Your objective:
Everything in the data below should be restated word for word.

Supplied information:
------------------------------------------------------------------------

Relaxed structures: YGa5Al

One point defect at a time was put into YGa5Al: Ga-on-Y antisite; Ga interstitial. The perfect cell has 28 atoms. Its lattice was held, and the atoms relaxed.

YGa5Al (P4/mmm), relaxed in PBEsol:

------------------------------------------------------------------------

Solution to this problem:
Relaxed structures: YGa5Al

One point defect at a time was put into YGa5Al: Ga-on-Y antisite; Ga interstitial. The perfect cell has 28 atoms. Its lattice was held, and the atoms relaxed.

YGa5Al (P4/mmm), relaxed in PBEsol:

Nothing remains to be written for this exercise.